Forty days after Easter, the Church celebrates the Feast of the Ascension. The story of Jesus ascending to heaven is told in Luke’s Gospel and in Acts, with minor differences (even though scholars believe the same person or group wrote both books). Jesus and the disciples go a little ways outside of Jerusalem, they have a conversation (in Acts), Jesus blesses them (in Luke), and Jesus is carried up into heaven. In Acts, the disciples stare up watching to see where Jesus went (certainly understandable) until the two men in dazzling robes reappear to promise them that Jesus will return but now is time to focus on the world, not heaven. In Luke the men in dazzling robes don’t make an appearance, but the disciples return to Jerusalem “with great joy” and spend their time in the Temple worshiping God.
It is a strange story, but I guess it’s no stranger than the other things the disciples would have witnessed over the previous six weeks.
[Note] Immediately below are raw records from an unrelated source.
Simulation summary

1. ZrSn3Se8 [P2/m]: hybrid DFT (HSE06) (remark: doubtful: it includes the strain energy of another functional's geometry) formation enthalpy -0.59 eV/atom
2. Rb2CsKAg4Te4 [C2/m]: AM05 average electron effective mass 0.07 m_0
3. SrCuSeF [P4/nmm, tetragonal], under uniaxial strain of -1% in the [110] direction: HISS average volume per atom 18.3 Å³ per atom; vs expt.: unstrained SrCuSeF (P4/nmm): volume = 18.25 Å³/atom (diffraction)
4. Ba₃HfTi₂P₆ [C2/m, monoclinic]: DFT (LDA) (remark: doubtful: it includes the strain energy of another functional's geometry) enthalpy of mixing ΔH_mix from the R3̄m end members BaTiP₂ and BaHfP₂ 8.209 meV per atom
5. BeGePAs [I2₁2₁2₁, orthorhombic]: DFT (LDA) hole eff. mass (directional harmonic avg.) 0.214 m_0
6. ZnCd2O3 [Cc]: DFT (r2SCAN) formation enthalpy -1.31 eV/atom
7. KClF₂ [R3̄m, rhombohedral]: PET-MAD-S 1.6 (machine-learned potential) lowest zone-centre optic mode frequency (negative when imaginary) 83.69 1/cm
8. LaAgZnGa₂ [I4̄m2, tetragonal]: DFT (LDA) electronic density of states near the Fermi level (within about 0.2 eV) 0.373 states/eV per atom
9. Pb₃SnSeTe₃ [P4/mmm, tetragonal]: GFN1-xTB (tight binding) C44 16.97 GPa, Poisson's ratio (Hill) 0.279, polycrystalline longitudinal elastic wave velocity vl 4.312 km s⁻¹, S-wave velocity of the polycrystalline material 2.387 km s⁻¹, elastic Debye temperature θD 261.0 K
10. Pb₂BiInS₅ [Cmc2₁, orthorhombic], in the unit cell of Ba₂BiInS₅: DFT (PBEsol) (remark: without LO-TO splitting) top zone-centre optical mode 325 1/cm
11. RbIF6 [R-3]: hybrid DFT (HSE06) computed minimum direct band gap 5.063 eV
12. Y₃Ge₂ [R3̄m, rhombohedral]: HSE06+D3(BJ) formation enthalpy -0.60 eV/atom
13. RbNa₂Sc₃Se₆ [Cm, monoclinic]: hybrid DFT (HSE06) lowest zone-centre optic mode frequency (negative when imaginary) 77.43 1/cm
14. trigonal Se: r²SCAN+D3(BJ) average volume per atom 27.1 Å³ per atom; vs expt.: volume = 26.10 Å³/atom (diffraction)
15. LaAlGe [P-6m2]: RPA@r²SCAN (remark: doubtful: it includes the strain energy of another functional's geometry) formation enthalpy -0.77 eV/atom
16. Sc₃Al₄Ge₂ [P6̄2m, hexagonal], in the unit cell of Y₃Al₄Ge₂: DFT (r2SCAN) average distance from each atom to its closest neighbor 2.754 Å, average distance from the Sc site to its 11 nearest neighbors 3.123 Å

First-principles data

Calculations on AlB2PAs2 (100) [No. 44] (7.0 Å slab) with PBEsol yield an electron affinity (EA) of 4.9 eV.
With MACE-MPA-0 (machine-learned potential), we obtain for Ti6Pt7Al16 [Fm-3m] a ΔEf of -0.8 eV/atom.
Calculations on AuAgPdCr [No. 47] with HSE06 yield a bulk elastic modulus of 118 GPa.
With r2SCAN, we obtain for Al6PSb5 [No. 25] an electron band mass of 0.27 m_0.
Calculations on BaSrLaFeO6 [F-43m] with MACE-MPA-0 (machine-learned potential) (remark: not the ground state; doubtful: the cell and its end members may not have kept one structure) yield an energy of mixing ΔE_mix (reference states: Ba2LaFeO6 and Sr2LaFeO6, both in space group Fm-3m) of 2.074 meV atom⁻¹.
Calculations on the (001) surface of W2Cr [Cmcm] (10.9 Å film) with MS-PBEl yield an electronic DOS in a window of about ±0.2 eV centered on the Fermi energy of 0.752 states/eV per atom.
With optB88-vdW, we obtain for a neutral Pt vacancy (10-fold site) in Pt3Ni5GeSi3 [Pm] (24-atom cell, from the pure elements) (remark: doubtful: it includes the strain energy of another functional's geometry) a formation energy E_f of 0.6 eV.
With r2SCAN, we obtain for a film, in (110) orientation, of SnIrHf (≈9 Å thick, Ir → Ru substitution at the outermost Ir sites) an electronic DOS in a window of about ±0.2 eV centered on the Fermi energy of 0.792 states/eV per atom.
Ti₁₂NiAl₃ (P4/mmm, No. 123), Ge_Al (site 2 of 2), site fraction 1/6 / DFT-HSE06 / DOS near EF (about ±0.4 eV): 0.833 states/eV per atom
SnPt₃Se₈ (P-3m1, No. 164) / DFT (LDA) / DOS near EF (about ±0.4 eV): 0.207 states/eV per atom
InSbTe₂, Se_Te (5-fold site) in a sheet, site fraction 1/16 / v2-sregTM / DOS near EF (about ±0.4 eV): 0.297 states/eV per atom
CuAl₂O₄ spinel, Nb_Al, site fraction 1/8 / DFT-r2SCAN / DOS near EF (about ±0.4 eV): 0.253 states/eV per atom / spin polarization near the Fermi level: -92.72 % / net spin magnetization integrated over the cell: 2 μ_B / largest on-site spin moment: 0.465 μ_B
rhombohedral V₂O₃ / TM / DOS near EF (about ±0.4 eV): 0.582 states/eV per atom / spin polarization near the Fermi level: 76.64 % / largest on-site spin moment: 1.859 μ_B [lab value: ordered moment = 1.2 μB (for V)]
MoVS₂Se₂ (Pm, No. 6) / DFT (LDA) / DOS near EF (about ±0.4 eV): 0.348 states/eV per atom / spin polarization near the Fermi level: -5.11 % / largest on-site spin moment: 0.689 μ_B
Ca₂GaBi₄ (I4/mmm, No. 139), v_Ca⁰, 28-atom simulation cell / DFT-r2SCAN / DOS near EF (about ±0.4 eV): 0.439 states/eV per atom
Nb₂MoRu₄Ag (P4/mmm, No. 123) / DFT-HSE06 / DOS near EF (about ±0.4 eV): 0.539 states/eV per atom
MoAl₂ (Cmcm, No. 63), Oᵢ⁰, 36-atom simulation cell / HISS / DOS near EF (about ±0.4 eV): 0.148 states/eV per atom
γ2-Mn₅Al₈ (R3m, No. 160), Cu_Mn (next to 7 Al and 5 Mn), site fraction 1/10 / DFT-r2SCAN / DOS near EF (about ±0.4 eV): 0.475 states/eV per atom / spin polarization near the Fermi level: -24.88 % / net spin magnetization integrated over the cell: 24.92 μ_B / largest on-site spin moment: 3.370 μ_B
La₆CoTe₂ (P31m, No. 157), Sr_La (13-fold site), site fraction 1/18 / DFT-r2SCAN / DOS near EF (about ±0.4 eV): 1.018 states/eV per atom
AlB2 (P6/mmm) / OFR2 / DOS near EF (about ±0.4 eV): 0.126 states/eV per atom
Zn3Al5 (R-3m) / WC / DOS near EF (about ±0.4 eV): 0.361 states/eV per atom
Zr₂C (P-3m1, No. 164), v_C⁰, 27-atom simulation cell / DFT-PBEsol / DOS near EF (about ±0.4 eV): 0.886 states/eV per atom
Sc₅Ga₂Te (Fmmm, No. 69), Zn_Ga, site fraction 1/8 / AM05 / DOS near EF (about ±0.4 eV): 1.162 states/eV per atom
monoclinic TaTe₂ (C2/m, No. 12), Sn_Te (site 1 of 3), 2.78% Sn doping / HSE06+D3(BJ) / DOS near EF (about ±0.4 eV): 0.286 states/eV per atom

Fe2CoNi [Pmmm], (110) surface, 6.2 Å film
functional: PBE
total magnetic moment per atom: 2.0 μB/atom

CaMn2P2 [P-3m1], (11-20) surface, 5.6 Å film
functional: PBEsol
total magnetic moment per atom: 0.9 μB/atom

NiGaS<sub>2</sub>Br<sub>2</sub>, two-dimensional (2D) nanosheet
functional: LDA
total magnetic moment per atom: 0.0 μB/atom

Fe<sub>4</sub>Ni intermetallic [C2/m, #12], (100) facet, 11.6 Å thin film
functional: PBE
total magnetic moment per atom: 2.3 μB/atom

B2 CoFe [Pm-3m], (110) surface, 12.1 Å film
functional: PBEsol
total magnetic moment per atom: 2.3 μB/atom

copper iron antimonide Cu<sub>3</sub>FeSb<sub>2</sub> [P4mm, #99]
functional: PBE
total magnetic moment per atom: 0.4 μB/atom

Fe<sub>5</sub>CoNi<sub>4</sub> intermetallic [P2/m, #10], (110) facet, 8.5 Å thin film
functional: PBEsol
total magnetic moment per atom: 1.8 μB/atom

CoNiSi2 [Pmm2]
functional: r2SCAN+rVV10
total magnetic moment per atom: 0.1 μB/atom

RuCoAl [I4mm], (100) surface, 7.1 Å film
functional: PBE
total magnetic moment per atom: 0.5 μB/atom

Na4IrO4 [I4/m], (001) surface, 7.1 Å film
functional: r2SCAN
remark: doubtful
total magnetic moment per atom: 0.3 μB/atom

vanadium niobium oxide VNbO<sub>4</sub> [I-4m2, #119], (100) facet, 5.8 Å thin film
functional: PBEsol
total magnetic moment per atom: 0.2 μB/atom

iron germanide Fe<sub>3</sub>Ge, (111)-oriented film, ~8 Å thick, outermost Fe replaced by Pt
functional: PBEsol
total magnetic moment per atom: 0.9 μB/atom

nickel silicide NiSi<sub>2</sub>, (111)-oriented film, ~9 Å thick, outermost Si replaced by V
functional: PBE
total magnetic moment per atom: 0.3 μB/atom

Ba<sub>2</sub>SbVO<sub>6</sub> [Pm, #6]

What might the implications be, of Jesus being taken into heaven whole and entire, in his body with all its scars and its experiences of the physical world? To me it implies that our bodies, and maybe the whole physical world, have been hallowed and made sacred. The theology which tells us “body bad, spirit good” (usually with much meaner words than that) is at best incomplete and misleading. It may be in the end that the physical and spiritual natures of the world are one and the same, and both sanctified and beloved by the Christ who carried his whole self into heaven.